I started following the Tour de France in around 2002 thanks to sharing an office with an avid tdf fan, Jeremy. A few years later we got to see a couple of stages when it was in the UK. I’ve maintained an interest over the years, and thought I’d share the various media I’m using this year to keep in touch.
- ITV’s excellent Tour de France highlights programme – pretty much the same familiar format every year – ITV also have live coverage on their website, but I’d generally rather watch the highlights in an evening
- ITV’s podcast – nothing different to the tv really, but still comforting.
- Radio 5 lives sports extra’s broadcasts – 3 scheduled during this years tour.

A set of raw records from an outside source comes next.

## CaIrF6·2H2O (space group #14)
r²SCAN results
m_e* (DOS): 25 m₀
effective conduction band density of states (300 K): 3.2e+21 per cm³
gap to the next-higher conduction band in the same spin channel: 0.00 eV
effective mass (holes): 13 m₀
valence-band density-of-states effective mass: 9.1 m₀
effective density of states in the valence band at 300 K: 6.9e+20 per cm³

## CuAgAu4Zn2 (space group #166)
r²SCAN results
mean Cu Bader volume: 11.0 Å3
mean Ag Bader volume: 15.3 Å3
mean Au Bader volume: 19.4 Å3
mean Zn Bader volume: 11.4 Å3

## Na2Tl3RhF9 (space group #164)
HSE results
calculated band-gap energy: 0.78 eV

## K3Mn2O8 (space group #12)
r²SCAN+U results
electron occupation of the 3p subshell per potassium atom: 6.0
band center ε_3p − E_F of occupied K states: -12.56 eV
electron occupation of the 3d subshell per manganese atom: 4.7
band center ε_3d − E_F of occupied Mn states: -5.73 eV
electron occupation of the 2p subshell per oxygen atom: 4.7
band center ε_2p − E_F of occupied O states: -3.67 eV

## La2(CN2)3 (space group C2/m)
r²SCAN shifted to the HSE06 gap results
E_onset (direct absorption, α = 1/μm): 3.84 eV
calculated onset–gap separation (E_onset − E_gap): 0.04 eV
E_onset (direct absorption, α = 10/μm): 4.69 eV
589 nm absorption coefficient due to k-conserving transitions: 0.00 per μm
ideal PCE at 0.5 μm absorber thickness (direct transitions only): 0.2 %

## ilmenite-type NaMnCl3
r²SCAN+U results
mean Na Bader volume: 9.4 Å3
mean Mn Bader volume: 11.5 Å3
mean Cl Bader volume: 31.8 Å3

## C2HCuN4O2 (space group #19)
r²SCAN+rVV10 results
size of the H NMR quadrupolar coupling C_Q: 0.200 MHz
H NQR frequency ν_NQR (highest line): 0.154 MHz

## SrPt2Si (space group P6222)
r²SCAN results
ε_2^inter(3 eV): 13
ε_2^inter(5 eV): 6.0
formula  space group  theory  remark  result  experiment
orthorhombic (H₃O)Br·H₂O  Pmc2₁  r²SCAN+rVV10  -  heat of formation -0.9 eV/atom  -
tetragonal Na₂MgI₄  I4̄  the RPA on formation and cohesion (on PBEsol's orbitals)  -  ACFDT-RPA formation energy -1.33 eV/atom; E_coh (RPA) 2.41 eV/atom  -
cubic SnS  P2₁3  r2SCAN  -  volume per atom 28 Å³ per atom  SnS (Pnma): volume 24.31 Å³/atom (diffraction)
orthorhombic Mn₂Fe₃NiAs₂  Amm2  r2SCAN  the magnetic order is undecided  net spin moment 1.1 Bohr magnetons per atom  -
tetragonal VReTcP  I4̄  PBEsol, quasi-harmonic to first order  -  mean linear thermal expansivity at 300 K calculated with the PBEsol functional 6.4 ppm/°C; DFT-PBEsol average linear TEC in the range 300–1000 K 7.1 ppm/°C; Grüneisen γ (PBEsol, 300 K) 1.95; PBEsol temperature derivative of pressure at constant volume at 300 K 5.60 MPa/K  -
La2I3  C2/m  r²SCAN+rVV10  -  heat of formation -1.4 eV/atom  -
orthorhombic Na₅InO₄  Pmmn  r2SCAN  -  theoretical Eg (direct) 2.35 eV  -
cubic MnFe₄Se₄  P4̄3m  r2SCAN  -  maximum magnetic moment on an individual atom 4.05 Bohr magnetons; volume magnetization μ0M 0.56 T; energy by which FM order is favored over the best competing order -81 meV per magnetic atom  -
tetragonal NaRu₂P₂  I4/mmm  r2SCAN  -  bulk modulus B 102 GPa  -
AcNiO3  Pm-3m  r2SCAN  -  maximum magnetic moment on an individual atom 1.04 Bohr magnetons; volume magnetization μ0M 0.20 T; absolute spin polarisation at the Fermi level 100 %  -
orthorhombic CoGeO₃  Cmmm  r²SCAN+U  -  maximum magnetic moment on an individual atom 2.65 Bohr magnetons; volume magnetization μ0M 0.48 T; energy by which FM order is favored over the best competing order 0.4 meV per magnetic atom  CoGeO3 (C2/c): ordered moment 4.39 μB (single crystal, for Co, 3 K, single-crystal neutron diffraction)
cubic LuScPt₂  Fm3̄m  PBE  -  net spin moment 0.0 Bohr magnetons per atom  -
ReNi  Pmma  PBE  -  volume per atom 13 Å³ per atom  -
D019 MoIr₃  -  PBE  -  net spin moment 0.0 Bohr magnetons per atom  -
trigonal KLiCu₂Te₂  P3̄m1  HSE06  -  theoretical Eg (direct) 1.90 eV  -
orthorhombic EuRh₃B₂H₂  Cmmm  r2SCAN  -  bulk modulus B 182 GPa  -
RbTa(BO3)2  R-3  r2SCAN  -  shear modulus 39 GPa; E-modulus 96 GPa  -
CrCoSb2  P-3m1  r2SCAN  -  theoretical bandgap energy 0.0 eV  -
trigonal K₃AuSn₂O₃  P3̄m1  vdW-DF3-opt2  -  heat of formation -1.3 eV/atom  -
trigonal BaZn₂P₂  P3̄m1  PBE  -  ρ 4.89 g/cc; cohesive energy of the solid 2.89 eV/atom  -
orthorhombic C₄N₆  Cmce  r²SCAN+rVV10  -  heat of formation 0.7 eV/atom  -
orthorhombic CoSiP  Pmn2₁  r2SCAN  -  maximum magnetic moment on an individual atom 0.21 Bohr magnetons; volume magnetization μ0M 0.05 T; absolute spin polarisation at the Fermi level 20 %; energy by which FM order is favored over the best competing order 1 meV per magnetic atom  -
monoclinic Ba₂SiSe₄  P2₁/m  PBE  -  theoretical bandgap energy 2.3 eV  -
tetragonal Cu₂GaAlSe₄  P4̄2c  r2SCAN  -  volume per atom 22 Å³ per atom  -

Computed values

## tetragonal La5Ag4Cu (P4/mmm, no. 123), (101) surface plane, 7.2 Å film
r2SCAN results
avg. NN distance r_NN: 2.994 Å
height difference between the highest and lowest nuclei in the film: 6.235 Å
minimum distance between any two atoms: 2.600 Å

## tetragonal In2GaAsSb2 (I-4m2, no. 119), (100) surface plane, 11.0 Å film
r2SCAN results
avg. NN distance r_NN: 2.655 Å
height difference between the highest and lowest nuclei in the film: 9.588 Å
minimum distance between any two atoms: 2.604 Å

## orthorhombic HfZrBi (Pnma, no. 62), (100) surface plane, 11.2 Å film
r2SCAN results
avg. NN distance r_NN: 2.963 Å
height difference between the highest and lowest nuclei in the film: 9.498 Å
minimum distance between any two atoms: 2.874 Å

## TiPd, slab model of the (100) surface, about 11 Å thick, with Pt for the outermost Pd
PBEsol results
avg. NN distance r_NN: 2.638 Å
out-of-plane distance between the outermost atoms: 9.228 Å
distance from a substituent to the closest unsubstituted atom of the slab: 2.575 Å

## orthorhombic NbNiB2 (Pnma, no. 62), (001) surface plane, 12.2 Å film
r2SCAN results
avg. NN distance r_NN: 1.988 Å
height difference between the highest and lowest nuclei in the film: 10.82 Å
minimum distance between any two atoms: 1.710 Å

## Ti2Bi (I4/mmm), (100) surface, 4.1 Å film
r2SCAN results
avg. NN distance r_NN: 2.770 Å
height difference between the highest and lowest nuclei in the film: 3.090 Å
minimum distance between any two atoms: 2.732 Å

## Hg3ZnS4, (010) film, about 8 Å thick (on the ordered crystal's own axes), with Te for the outermost S
PBEsol results
avg. NN distance r_NN: 2.438 Å
out-of-plane distance between the outermost atoms: 7.627 Å
distance from a substituent to the closest unsubstituted atom of the slab: 2.554 Å

## tetragonal ScVFe2 (P4/mmm, no. 123), (110) surface plane, 8.2 Å film
r2SCAN results
avg. NN distance r_NN: 2.406 Å
height difference between the highest and lowest nuclei in the film: 6.961 Å
minimum distance between any two atoms: 2.281 Å

## Fr2TaCl6 (Fm-3m), (111) surface, 6.0 Å film
r2SCAN results
avg. NN distance r_NN: 2.691 Å
height difference between the highest and lowest nuclei in the film: 2.859 Å
minimum distance between any two atoms: 2.416 Å

## Ba2N (R-3m), (11-20) surface, 3.9 Å film
PBEsol results
avg. NN distance r_NN: 2.486 Å
height difference between the highest and lowest nuclei in the film: 2.363 Å
minimum distance between any two atoms: 2.486 Å

## MgZnO2 (I41/amd), (001) surface, 8.5 Å film
r2SCAN results
avg. NN distance r_NN: 2.097 Å
height difference between the highest and lowest nuclei in the film: 6.500 Å
minimum distance between any two atoms: 2.072 Å

## hexagonal RuIr3 (P63/mmc, no. 194), (0001) surface plane, 10.9 Å film
r2SCAN results
avg. NN distance r_NN: 2.651 Å
height difference between the highest and lowest nuclei in the film: 8.618 Å
minimum distance between any two atoms: 2.635 Å

## tetragonal Sn2HgS3 (I4/mmm, no. 139), (110) surface plane, 11.5 Å film
r2SCAN results
avg. NN distance r_NN: 2.523 Å
height difference between the highest and lowest nuclei in the film: 9.238 Å
minimum distance between any two atoms: 2.461 Å

## tetragonal Ru2Ir3Zn (P4/mmm, no. 123), (110) surface plane, 5.7 Å film
r2SCAN results
avg. NN distance r_NN: 2.581 Å
height difference between the highest and lowest nuclei in the film: 4.183 Å
minimum distance between any two atoms: 2.559 Å

## tetragonal Rh3Cu4 (I4/mmm, no. 139), (110) surface plane, 9.4 Å film
r2SCAN results
avg. NN distance r_NN: 2.503 Å
height difference between the highest and lowest nuclei in the film: 7.500 Å
minimum distance between any two atoms: 2.441 Å

## MgSeO4 (I-4), (100) surface, 13.5 Å film
PBEsol results
avg. NN distance r_NN: 1.697 Å
height difference between the highest and lowest nuclei in the film: 12.74 Å
minimum distance between any two atoms: 1.601 Å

r2SCAN+rVV10 gives a full inhibitor layer of acetylacetone (enol) (bound by Hacac + OH* → C5H7O2* + H2O) on wurtzite CoO(0001) with 5.7 bridging OH per nm² (a model of cobalt's native oxide) (1.40 nm² cell, 2.8 molecules per nm²) a mean length of the O-Co bonds to the surface of 2.08 Å, a mean Bader charge of a molecule's largest adsorbed fragment of -0.80 e and a change in the cell's dipole moment from the uninhibited surface (positive if its positive end points outward) of 1.07 e Å.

First-principles data

SevenNet-l3i5 (machine-learned potential) predicts that the point defect Ag_Ni (site 2 of 3) in PtNi3Si4 (Pm, monoclinic) (1 in every 12 substituted) has a substitution energy of 2.41 eV.
PBEsol gives the point defect Ge_Si (14-fold site) in TaTiSi4 (F222, orthorhombic) (1 in every 24 substituted) a density of states within about 0.4 eV of the Fermi level of 0.278 states/eV per atom.
PBE predicts that the point defect V_C^{0} in PbGeCSi (R3m, rhombohedral) (28-atom host supercell) has a density of states within about 0.4 eV of the Fermi level of 0.220 states/eV per atom.
AM05 predicts that InGa5As6 (P3m1, trigonal) has a calculated gap between filled and empty levels of 0.033 eV.
LDA gives the point defect Ge_Al (4-fold site) in Al4CuPt (R-3m, rhombohedral) (1 in every 16 substituted) a substitution energy of 0.55 eV.
PBE gives the (010) surface plane of NbHfC2 (Pmmn, orthorhombic) (9.1 Å thick film) a mean distance to the nearest neighbour of 2.197 Å, a distance between the film's outermost nuclei of 6.910 Å and a shortest distance between two atoms of 2.074 Å.
r²SCAN gives the (100) surface plane of NiCoHfSi2 (P4/nmm, tetragonal) (7.4 Å thick film) a work function of 4.64 eV.
PBE gives Co2FeWP2 (Pmn21, orthorhombic) a density of states within about 0.4 eV of the Fermi level of 0.723 states/eV per atom, a spin polarisation near the Fermi level of -9.29 % and a largest spin moment on one atom of 1.947 μB.
vdW-DF-cx predicts that the (11-20) surface plane of CrLiSSe (R3m, rhombohedral) (3.6 Å thick film) has a net moment of 0.75 μB per atom.
PET-MAD-S 1.6 (machine-learned potential) gives GeSi3 (C2/m) an energy of formation of 0.00 eV per atom.
PBEsol gives the point defect Al_Ca^{0} in C15 Al2Ca (Fd-3m, cubic) (24-atom cell, Al-rich growth conditions) a defect formation energy of 0.64 eV.
PBEsol predicts that a (10-10)-oriented film of lithium chloride (~14 Å thick, outermost Cl replaced by Br) has a calculated band gap of 4.72 eV.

crystal & symmetry & system & method & result & experiment \\
\hline
AlTi$_3$C$_2$ MAX phase & - & - & r²SCAN & density of states within about 0.4 eV of the Fermi level 0.300 states/eV per atom & - \\
rhombohedral GdRbO$_2$ & R-3m, No. 166 & (11-20) surface, 5.3 Å film & HSE & calculated band gap 2.42 eV & - \\
2H-TaSe$_2$ & P6$_3$/mmc, No. 194 & - & r2SCAN+D3(BJ) & lattice constant a 3.447 Å; lattice constant c 12.97 Å & a = 3.436 Å (2H (C27)) \\
Y5Ru4Ga & P4/mmm & - & r²SCAN & volume 20.2 Å³ per atom & - \\
hexagonal Cu$_2$MgBa & P6$_3$/mmc, No. 194 & (11-20) surface, 9.0 Å film & HSE & calculated band gap 0.00 eV & - \\
tetragonal PtRh$_4$ & I4/m, No. 87 & - & GGA-PBEsol & formation energy -0.02 eV per atom & - \\
tetragonal NiCo$_2$W & P4/mmm, No. 123 & neutral W on the Ni site, 32-atom cell & r²SCAN & density of states within about 0.4 eV of the Fermi level 0.778 states/eV per atom & - \\
orthorhombic Al$_2$PtRh & Cmmm, No. 65 & - & LAK & density of states within about 0.4 eV of the Fermi level 0.290 states/eV per atom & - \\
Y2PdSe & R-3m & (11-20) surface, 5.9 Å film & GGA-PBEsol & surface energy 1.16 J/m² & - \\
orthorhombic RuW$_2$HfO$_8$ & Cmm2, No. 35 & O-site N (site 1 of 4), 1 in 16 & AM05 & density of states within about 0.4 eV of the Fermi level 0.304 states/eV per atom & - \\
orthorhombic Ti$_3$Si & Cmcm, No. 63 & Si-site As, 1 in 8 & GGA-PBEsol & density of states within about 0.4 eV of the Fermi level 1.075 states/eV per atom & - \\
monoclinic GeC & P2/m, No. 10 & - & rVV10 & mean spacing of the layers 6.341 Å & - \\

Simulation summary

compound & space group & case & functional & remark & result & measured \\
\hline
α-quartz SiO$_2$ & P3$_1$21 & (0001) facet, film 9.2 angstroms in thickness & PBE & - & specific surface energy 2.2 J m-2 & SiO2 (quartz, P3121): mean surface energy 0.78 J/m² (powder) \\
Sc$_4$InN$_5$ & R$\bar{3}$m & - & PBE & - & lattice parameter a 3.225 Å; cell parameter along the c axis 39.21 Å & - \\
ScSb & - & film with its surfaces parallel to the (001) planes, approximately 12 Å thick, with Al on the outermost Sc sites & PBEsol & - & average DOS within approximately ±0.2 eV of the Fermi level 0.425 states/eV per atom & - \\
HfN & P63mc & (11-20) surface, 3.5 Å film & rev-vdW-DF2 & - & specific surface energy 1.1 J m-2 & - \\
ZrTiSi$_2$ & Pmn2$_1$ & (010) facet, film 13.4 angstroms in thickness & PBEsol & - & average DOS within approximately ±0.2 eV of the Fermi level 0.556 states/eV per atom & - \\
anti-K2NiF4-type Ca$_4$Sb$_2$O & - & neutral Li at an interstitial site (Li$_{\mathrm{i}}$), 35-atom simulation cell & mBJ & - & calculated largest gap near E$_F$ 1.341 eV; calculated highest occupied to lowest unoccupied eigenvalue gap 0.000 eV & - \\
SnC & P6$_3$mc & neutral missing C atom (v$_{\mathrm{C}}$) (site 1 of 2), 32-atom simulation cell & PBEsol & - & avg. 1NN radial relaxation around the defect (+ outward, − inward) -0.065 Å; largest atomic shift in the host crystal 0.109 Å & - \\
Mn$_2$IrPt & C2/m & (001) facet, film 4.3 angstroms in thickness & r²SCAN & not the ground state; doubtful: it includes the strain energy of another functional's geometry & specific surface energy 1.3 J m-2 & - \\
Al$_2$In$_2$GaAs$_2$Sb$_3$ & Pm & - & r²SCAN & - & heat of formation -0.3 eV atom⁻¹ & - \\
MnZn$_4$Se$_5$ & R3m & (11$\bar{2}$0) facet, film 4.1 angstroms in thickness & r²SCAN & - & specific surface energy 0.4 J m-2 & - \\
W3MoS8 & Imm2 & Sb substituting for Mo, 1 in 4 & MACE-MPA-0 (machine-learned potential) & doubtful: it includes the strain energy of another functional's geometry & energy of substitution 5.2 eV & - \\
MgZnSSe & P3m1 & neutral Mg vacancy (next to 1 S and 3 Se), 48-atom cell & PBE & - & avg. 1NN radial relaxation around the defect (+ outward, − inward) -0.164 Å; largest atomic shift in the host crystal 0.221 Å & - \\
Pt$_3$Al$_4$ & C2/m & - & r²SCAN & - & calculated band gap 0.0 eV & - \\
sinoite (Si$_2$N$_2$O) & - & (010) facet, film 11.0 angstroms in thickness & r²SCAN+D3(BJ) & doubtful: it includes the strain energy of another functional's geometry & specific surface energy 2.4 J m-2 & - \\
CuAu-I ordered InGaAs$_2$ & - & neutral interstitial Ga (Ga$_{\mathrm{i}}$), 32-atom simulation cell & PBE+D3(BJ) & - & calculated highest occupied to lowest unoccupied eigenvalue gap 0.000 eV & - \\
epsilon-Cu$_3$Sn & Pmmn & (100) facet, film 6.4 angstroms in thickness & PBEsol & - & work function 4.7 eV & - \\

First-principles data

According to r2SCAN+rVV10//rev-vdW-DF2, the reaction Ru(EtCp)* + H* → Ru* + EtCpH* on Ru(10-11) (EtCpH: 1-ethylcyclopentadiene) (remark: the same calculation in rev-vdW-DF2 missed its lab check; the saddle is only one stage's, and another may be higher; DFT didn't follow the whole path) has an activation barrier from the separately adsorbed reactants of 2.40 eV.

At the optB88-vdW//rev-vdW-DF2 level, the reaction Rh(CH2CHCHCH2)(Cp)* + O* → Rh(CH2CHCCH2)(Cp)* + OH* on Rh(211) (remark: the same calculation in rev-vdW-DF2 missed its lab check) shows an activation barrier from the separately adsorbed reactants of 1.33 eV.

According to rev-vdW-DF2, the reaction CCHCHCO* + O* → CCCHCO* + OH* on Mo(110) (remark: this method missed its lab check) has an activation barrier from the separately adsorbed reactants of 2.04 eV.

At the rev-vdW-DF2 level, *TiF4 + *AlH2 → *AlH2F + *TiF3 on Al-terminated Al3Ti(110) (remark: this method missed its lab check; the saddle has no imaginary mode on a rigid slab) shows an activation barrier from the separately adsorbed reactants of 0.55 eV.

- Tour 2010 iPhone app – I couldn’t justify paying £5.99 for the official app, especially when the free taster app seemed so slow and unresponsive, so I went for this bargain 59p app instead. It is pretty responsive, seems to handle the live updates reasonably well, and seems pretty accurate and provides at a glance views of tables, stages etc. Screenshots (taken in relation to stage 4) are below for those looking for a review of this app.
- Twitter list described as “Riders, management, photogs, journos likely to be at the Tour de France 2010” and quite a good way to see what the people in the know have to say
Review: The iPhone app – Tour 2010 by Simu Soft
Classification View
This is a splash screen showing a yellow, green and polka dot jersey. Clicking on one of them takes you to a detail page. It doesn’t give the White shirt details – which is shame as the UK’s Gerraint Thomas is currently wearing it, but it does show the GC, green jersey and king of the mountains, in each case offering a rider view and a team view:
Stage View
The stage view changes according to whether the stage has happened yet.
Before the stage: gives an expected start time, and highlights the interesting points (mountain points and sprint points)
During the stage: visual indicator of proportion of race completed, information about gaps between breakaway, peleton and any other groups along with a second page showing further details
After the stage (there is a delay between the stage finishing and the data updating): shows the top 3 placed riders in the stage plus the holders of the yellow, green and polka dot jerseys. A second page shows the order the riders finished in, and their time differences.
Calendar View
The calendar view shows a view of about 5 days at a time of distance, start and end points, expected start time and an idea of the profile of the stage. Great for getting an idea of who the stage will favour.
Summary
The application has a few words which haven’t been translated into English, for instance opdated, gruppe etc, but they don’t stop me from following what is going on. The application has also crashed a couple of times, whilst getting updates during the race (it updates at a different rate depending on how much of the race is left). At a price of 59p, these are issues I can live with, but it isn’t quite my ideal app, I would, and have, recommended it to others based on these issues though.
Instead, my ideal app would have:
- All jerseys listed
- Team view for classification
- Ability to view where a sprinters points have come from
- Ability to see where the king of the mountains points have come from
- Details on each rider – when a rider is mentioned, you can select the rider in the app, but it doesn’t do anything – would be great to have a fact page including their standings in the various competitions
If anyone knows of an app that does all of what this one does, and my extra bits, then please let me know.